#### [Exercise details]
The response must contain every line from the records below that has "type".

#### [Source data]
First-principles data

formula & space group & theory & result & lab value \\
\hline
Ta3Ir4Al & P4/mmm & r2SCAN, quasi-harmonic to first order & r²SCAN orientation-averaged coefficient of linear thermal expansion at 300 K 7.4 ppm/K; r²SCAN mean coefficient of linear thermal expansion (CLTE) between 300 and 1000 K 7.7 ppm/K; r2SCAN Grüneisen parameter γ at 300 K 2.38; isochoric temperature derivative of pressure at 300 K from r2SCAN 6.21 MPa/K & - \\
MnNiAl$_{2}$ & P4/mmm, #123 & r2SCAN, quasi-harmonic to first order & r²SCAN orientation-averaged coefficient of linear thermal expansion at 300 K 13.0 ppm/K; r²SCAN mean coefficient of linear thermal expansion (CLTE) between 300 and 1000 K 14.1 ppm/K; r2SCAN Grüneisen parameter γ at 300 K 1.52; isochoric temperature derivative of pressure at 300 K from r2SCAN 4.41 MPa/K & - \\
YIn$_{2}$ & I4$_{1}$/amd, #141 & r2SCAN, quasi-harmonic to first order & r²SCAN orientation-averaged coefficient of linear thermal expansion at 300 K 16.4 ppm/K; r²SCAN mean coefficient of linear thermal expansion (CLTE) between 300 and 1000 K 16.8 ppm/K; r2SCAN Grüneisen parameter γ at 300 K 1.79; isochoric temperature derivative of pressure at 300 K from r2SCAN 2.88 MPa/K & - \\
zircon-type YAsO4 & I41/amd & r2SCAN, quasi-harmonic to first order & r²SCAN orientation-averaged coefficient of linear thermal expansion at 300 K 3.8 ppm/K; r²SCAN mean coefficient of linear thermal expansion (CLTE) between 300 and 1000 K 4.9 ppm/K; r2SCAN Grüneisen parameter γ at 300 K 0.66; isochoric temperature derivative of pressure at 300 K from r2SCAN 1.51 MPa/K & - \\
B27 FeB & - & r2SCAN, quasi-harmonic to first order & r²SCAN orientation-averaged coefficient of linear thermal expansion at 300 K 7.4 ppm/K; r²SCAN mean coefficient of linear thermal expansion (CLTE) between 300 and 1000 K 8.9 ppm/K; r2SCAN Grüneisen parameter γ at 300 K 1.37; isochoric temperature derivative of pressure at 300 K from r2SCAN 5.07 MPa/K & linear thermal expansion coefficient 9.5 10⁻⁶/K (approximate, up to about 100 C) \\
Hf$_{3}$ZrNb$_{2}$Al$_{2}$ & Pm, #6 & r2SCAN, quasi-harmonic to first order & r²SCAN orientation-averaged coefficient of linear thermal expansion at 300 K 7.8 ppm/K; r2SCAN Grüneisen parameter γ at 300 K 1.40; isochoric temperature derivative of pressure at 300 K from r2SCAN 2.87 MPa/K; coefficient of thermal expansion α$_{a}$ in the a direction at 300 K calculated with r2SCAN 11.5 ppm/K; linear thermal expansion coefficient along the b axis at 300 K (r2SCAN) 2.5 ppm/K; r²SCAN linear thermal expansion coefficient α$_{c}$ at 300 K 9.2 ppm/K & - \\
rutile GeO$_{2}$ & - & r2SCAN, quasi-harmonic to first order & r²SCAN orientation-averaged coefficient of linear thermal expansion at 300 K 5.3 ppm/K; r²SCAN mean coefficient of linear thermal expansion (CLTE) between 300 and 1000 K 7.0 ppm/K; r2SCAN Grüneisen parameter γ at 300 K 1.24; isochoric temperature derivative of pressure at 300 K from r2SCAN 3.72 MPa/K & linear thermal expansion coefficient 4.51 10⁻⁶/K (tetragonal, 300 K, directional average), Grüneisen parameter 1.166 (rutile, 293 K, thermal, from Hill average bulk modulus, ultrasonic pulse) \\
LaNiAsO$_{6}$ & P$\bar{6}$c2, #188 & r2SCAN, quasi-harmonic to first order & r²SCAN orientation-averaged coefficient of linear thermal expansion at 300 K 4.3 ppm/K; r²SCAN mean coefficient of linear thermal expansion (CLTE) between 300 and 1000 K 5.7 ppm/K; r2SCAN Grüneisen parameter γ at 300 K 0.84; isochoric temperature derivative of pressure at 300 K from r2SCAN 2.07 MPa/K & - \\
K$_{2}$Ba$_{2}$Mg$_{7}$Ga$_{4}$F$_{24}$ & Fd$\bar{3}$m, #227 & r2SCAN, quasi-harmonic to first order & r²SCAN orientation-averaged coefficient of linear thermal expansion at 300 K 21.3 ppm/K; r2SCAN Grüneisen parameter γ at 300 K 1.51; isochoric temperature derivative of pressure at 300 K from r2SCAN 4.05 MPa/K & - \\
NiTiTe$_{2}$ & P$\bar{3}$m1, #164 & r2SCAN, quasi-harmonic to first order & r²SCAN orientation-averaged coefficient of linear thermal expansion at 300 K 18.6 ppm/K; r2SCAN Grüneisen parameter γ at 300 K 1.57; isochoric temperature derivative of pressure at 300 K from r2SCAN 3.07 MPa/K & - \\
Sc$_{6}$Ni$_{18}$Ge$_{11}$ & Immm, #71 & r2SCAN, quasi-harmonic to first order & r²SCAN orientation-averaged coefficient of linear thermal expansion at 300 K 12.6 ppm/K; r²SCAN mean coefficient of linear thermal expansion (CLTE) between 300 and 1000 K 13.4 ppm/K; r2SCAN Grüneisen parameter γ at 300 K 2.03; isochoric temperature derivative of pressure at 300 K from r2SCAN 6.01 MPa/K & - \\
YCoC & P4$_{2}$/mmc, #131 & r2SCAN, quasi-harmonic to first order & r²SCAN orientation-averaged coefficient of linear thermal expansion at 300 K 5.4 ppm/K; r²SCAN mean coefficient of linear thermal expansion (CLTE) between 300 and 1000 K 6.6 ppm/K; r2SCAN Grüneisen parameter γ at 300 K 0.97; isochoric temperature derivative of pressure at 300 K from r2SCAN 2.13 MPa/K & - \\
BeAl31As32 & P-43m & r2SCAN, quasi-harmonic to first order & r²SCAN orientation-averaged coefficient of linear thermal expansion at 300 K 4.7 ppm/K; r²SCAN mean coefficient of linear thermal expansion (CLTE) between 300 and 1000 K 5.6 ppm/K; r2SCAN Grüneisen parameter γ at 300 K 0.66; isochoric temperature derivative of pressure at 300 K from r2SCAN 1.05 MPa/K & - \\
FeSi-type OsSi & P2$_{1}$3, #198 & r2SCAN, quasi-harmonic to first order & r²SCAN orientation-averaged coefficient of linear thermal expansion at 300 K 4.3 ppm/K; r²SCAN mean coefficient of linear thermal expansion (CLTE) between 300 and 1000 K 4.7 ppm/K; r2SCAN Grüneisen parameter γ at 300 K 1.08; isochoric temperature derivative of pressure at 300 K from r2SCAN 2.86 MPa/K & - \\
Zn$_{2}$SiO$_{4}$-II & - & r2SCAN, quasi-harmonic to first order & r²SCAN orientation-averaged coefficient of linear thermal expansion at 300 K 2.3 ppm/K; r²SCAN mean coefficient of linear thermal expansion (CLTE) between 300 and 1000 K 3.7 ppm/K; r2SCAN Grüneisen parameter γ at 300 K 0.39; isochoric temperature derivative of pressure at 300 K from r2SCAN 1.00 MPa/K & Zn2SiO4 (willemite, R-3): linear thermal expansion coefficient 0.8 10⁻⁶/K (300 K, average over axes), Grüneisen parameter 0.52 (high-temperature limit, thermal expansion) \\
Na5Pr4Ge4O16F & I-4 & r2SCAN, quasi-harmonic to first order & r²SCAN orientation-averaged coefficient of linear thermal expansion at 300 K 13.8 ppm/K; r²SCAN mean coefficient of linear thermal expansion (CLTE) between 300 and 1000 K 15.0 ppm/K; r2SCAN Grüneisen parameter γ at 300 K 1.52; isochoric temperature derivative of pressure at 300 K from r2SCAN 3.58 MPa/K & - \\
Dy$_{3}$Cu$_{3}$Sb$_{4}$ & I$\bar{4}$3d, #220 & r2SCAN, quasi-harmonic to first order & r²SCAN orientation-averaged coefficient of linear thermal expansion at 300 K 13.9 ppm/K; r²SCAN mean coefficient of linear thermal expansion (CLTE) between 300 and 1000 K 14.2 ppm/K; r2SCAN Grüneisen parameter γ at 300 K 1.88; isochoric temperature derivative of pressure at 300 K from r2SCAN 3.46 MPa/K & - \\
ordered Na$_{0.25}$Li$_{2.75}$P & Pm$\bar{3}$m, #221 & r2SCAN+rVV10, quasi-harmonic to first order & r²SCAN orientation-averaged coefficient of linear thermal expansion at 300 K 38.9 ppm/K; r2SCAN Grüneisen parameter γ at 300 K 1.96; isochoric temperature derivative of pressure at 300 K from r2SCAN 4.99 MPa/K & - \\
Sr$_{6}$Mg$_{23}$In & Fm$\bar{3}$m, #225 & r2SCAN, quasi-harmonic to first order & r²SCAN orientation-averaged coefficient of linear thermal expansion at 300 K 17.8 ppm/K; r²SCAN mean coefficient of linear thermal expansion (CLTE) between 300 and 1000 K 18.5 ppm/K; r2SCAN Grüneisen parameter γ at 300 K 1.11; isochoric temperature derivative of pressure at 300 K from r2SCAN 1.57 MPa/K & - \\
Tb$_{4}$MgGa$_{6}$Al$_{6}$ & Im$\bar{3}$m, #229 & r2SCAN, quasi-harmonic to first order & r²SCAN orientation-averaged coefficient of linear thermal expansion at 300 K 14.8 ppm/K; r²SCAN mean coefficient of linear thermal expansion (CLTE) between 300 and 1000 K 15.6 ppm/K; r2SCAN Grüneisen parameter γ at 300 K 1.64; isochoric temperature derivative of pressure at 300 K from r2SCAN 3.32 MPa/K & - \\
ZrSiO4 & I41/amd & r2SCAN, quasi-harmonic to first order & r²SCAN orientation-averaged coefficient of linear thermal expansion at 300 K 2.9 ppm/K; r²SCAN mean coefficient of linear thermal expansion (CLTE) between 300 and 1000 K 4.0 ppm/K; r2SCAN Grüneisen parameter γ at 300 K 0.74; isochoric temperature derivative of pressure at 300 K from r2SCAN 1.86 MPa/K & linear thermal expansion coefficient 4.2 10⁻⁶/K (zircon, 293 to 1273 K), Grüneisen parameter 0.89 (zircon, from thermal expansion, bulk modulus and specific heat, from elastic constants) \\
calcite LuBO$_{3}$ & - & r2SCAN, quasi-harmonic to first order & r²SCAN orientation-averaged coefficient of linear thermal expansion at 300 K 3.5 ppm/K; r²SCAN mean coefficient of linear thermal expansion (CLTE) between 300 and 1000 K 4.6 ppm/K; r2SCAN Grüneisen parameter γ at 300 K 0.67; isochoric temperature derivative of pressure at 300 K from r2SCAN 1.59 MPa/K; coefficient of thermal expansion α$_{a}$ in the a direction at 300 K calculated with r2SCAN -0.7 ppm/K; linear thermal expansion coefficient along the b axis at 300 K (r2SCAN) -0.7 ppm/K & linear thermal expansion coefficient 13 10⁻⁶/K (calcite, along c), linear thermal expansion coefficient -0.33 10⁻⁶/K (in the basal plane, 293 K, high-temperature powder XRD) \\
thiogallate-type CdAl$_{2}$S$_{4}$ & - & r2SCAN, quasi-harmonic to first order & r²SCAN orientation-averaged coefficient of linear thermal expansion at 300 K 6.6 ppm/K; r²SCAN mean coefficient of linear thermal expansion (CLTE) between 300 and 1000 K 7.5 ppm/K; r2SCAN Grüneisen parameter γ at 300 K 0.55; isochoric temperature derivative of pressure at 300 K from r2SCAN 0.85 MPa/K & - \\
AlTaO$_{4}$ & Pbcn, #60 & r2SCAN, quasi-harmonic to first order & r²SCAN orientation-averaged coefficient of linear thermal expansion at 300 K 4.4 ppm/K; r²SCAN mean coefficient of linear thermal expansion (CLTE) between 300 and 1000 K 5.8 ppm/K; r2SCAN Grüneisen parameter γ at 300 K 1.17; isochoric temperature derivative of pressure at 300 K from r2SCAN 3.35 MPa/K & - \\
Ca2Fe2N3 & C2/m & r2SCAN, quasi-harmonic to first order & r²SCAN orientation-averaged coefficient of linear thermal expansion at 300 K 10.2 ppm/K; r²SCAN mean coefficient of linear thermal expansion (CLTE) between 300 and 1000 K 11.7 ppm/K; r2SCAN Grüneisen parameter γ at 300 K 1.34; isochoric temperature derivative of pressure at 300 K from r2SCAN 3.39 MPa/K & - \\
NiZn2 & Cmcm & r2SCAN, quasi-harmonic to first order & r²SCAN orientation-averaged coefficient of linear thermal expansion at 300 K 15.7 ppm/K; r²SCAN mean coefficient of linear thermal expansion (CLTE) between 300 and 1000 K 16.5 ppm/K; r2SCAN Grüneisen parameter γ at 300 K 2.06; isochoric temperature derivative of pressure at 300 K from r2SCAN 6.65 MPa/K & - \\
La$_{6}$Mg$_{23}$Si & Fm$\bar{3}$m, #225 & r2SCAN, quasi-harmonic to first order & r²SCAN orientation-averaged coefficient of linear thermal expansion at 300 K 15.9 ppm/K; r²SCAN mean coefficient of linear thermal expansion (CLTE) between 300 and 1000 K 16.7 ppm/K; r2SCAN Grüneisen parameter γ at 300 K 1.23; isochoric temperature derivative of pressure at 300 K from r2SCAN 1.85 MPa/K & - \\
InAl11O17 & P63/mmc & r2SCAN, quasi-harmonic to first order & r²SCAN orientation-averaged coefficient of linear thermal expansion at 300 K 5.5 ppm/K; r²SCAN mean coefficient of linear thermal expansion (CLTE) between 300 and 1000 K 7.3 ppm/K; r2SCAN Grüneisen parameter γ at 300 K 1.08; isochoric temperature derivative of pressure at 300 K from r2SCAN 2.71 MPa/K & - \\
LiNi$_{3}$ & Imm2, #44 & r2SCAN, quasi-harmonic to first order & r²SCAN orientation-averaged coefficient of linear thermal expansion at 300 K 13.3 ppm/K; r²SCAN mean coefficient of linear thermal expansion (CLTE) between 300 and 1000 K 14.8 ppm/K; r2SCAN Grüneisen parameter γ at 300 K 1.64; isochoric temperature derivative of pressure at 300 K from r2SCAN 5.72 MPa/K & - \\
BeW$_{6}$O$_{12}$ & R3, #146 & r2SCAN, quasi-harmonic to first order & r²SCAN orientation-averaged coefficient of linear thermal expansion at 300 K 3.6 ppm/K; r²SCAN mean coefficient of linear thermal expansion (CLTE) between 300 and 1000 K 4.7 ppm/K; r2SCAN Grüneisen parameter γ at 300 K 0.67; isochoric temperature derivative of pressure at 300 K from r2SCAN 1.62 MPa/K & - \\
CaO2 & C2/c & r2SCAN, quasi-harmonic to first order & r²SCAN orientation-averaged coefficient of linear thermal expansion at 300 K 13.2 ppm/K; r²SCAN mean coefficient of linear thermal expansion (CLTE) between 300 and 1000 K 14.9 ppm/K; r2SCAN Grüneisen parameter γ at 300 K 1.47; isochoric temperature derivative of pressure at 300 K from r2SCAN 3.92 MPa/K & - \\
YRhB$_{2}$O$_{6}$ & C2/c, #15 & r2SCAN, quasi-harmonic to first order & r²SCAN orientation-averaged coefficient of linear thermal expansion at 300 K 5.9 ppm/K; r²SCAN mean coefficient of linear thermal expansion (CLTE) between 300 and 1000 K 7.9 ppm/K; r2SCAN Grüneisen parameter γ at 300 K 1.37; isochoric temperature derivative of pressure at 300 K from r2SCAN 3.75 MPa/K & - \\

#### [The answer]
zircon-type YAsO4 & I41/amd & r2SCAN, quasi-harmonic to first order & r²SCAN orientation-averaged coefficient of linear thermal expansion at 300 K 3.8 ppm/K; r²SCAN mean coefficient of linear thermal expansion (CLTE) between 300 and 1000 K 4.9 ppm/K; r2SCAN Grüneisen parameter γ at 300 K 0.66; isochoric temperature derivative of pressure at 300 K from r2SCAN 1.51 MPa/K & - \\
FeSi-type OsSi & P2$_{1}$3, #198 & r2SCAN, quasi-harmonic to first order & r²SCAN orientation-averaged coefficient of linear thermal expansion at 300 K 4.3 ppm/K; r²SCAN mean coefficient of linear thermal expansion (CLTE) between 300 and 1000 K 4.7 ppm/K; r2SCAN Grüneisen parameter γ at 300 K 1.08; isochoric temperature derivative of pressure at 300 K from r2SCAN 2.86 MPa/K & - \\
thiogallate-type CdAl$_{2}$S$_{4}$ & - & r2SCAN, quasi-harmonic to first order & r²SCAN orientation-averaged coefficient of linear thermal expansion at 300 K 6.6 ppm/K; r²SCAN mean coefficient of linear thermal expansion (CLTE) between 300 and 1000 K 7.5 ppm/K; r2SCAN Grüneisen parameter γ at 300 K 0.55; isochoric temperature derivative of pressure at 300 K from r2SCAN 0.85 MPa/K & - \\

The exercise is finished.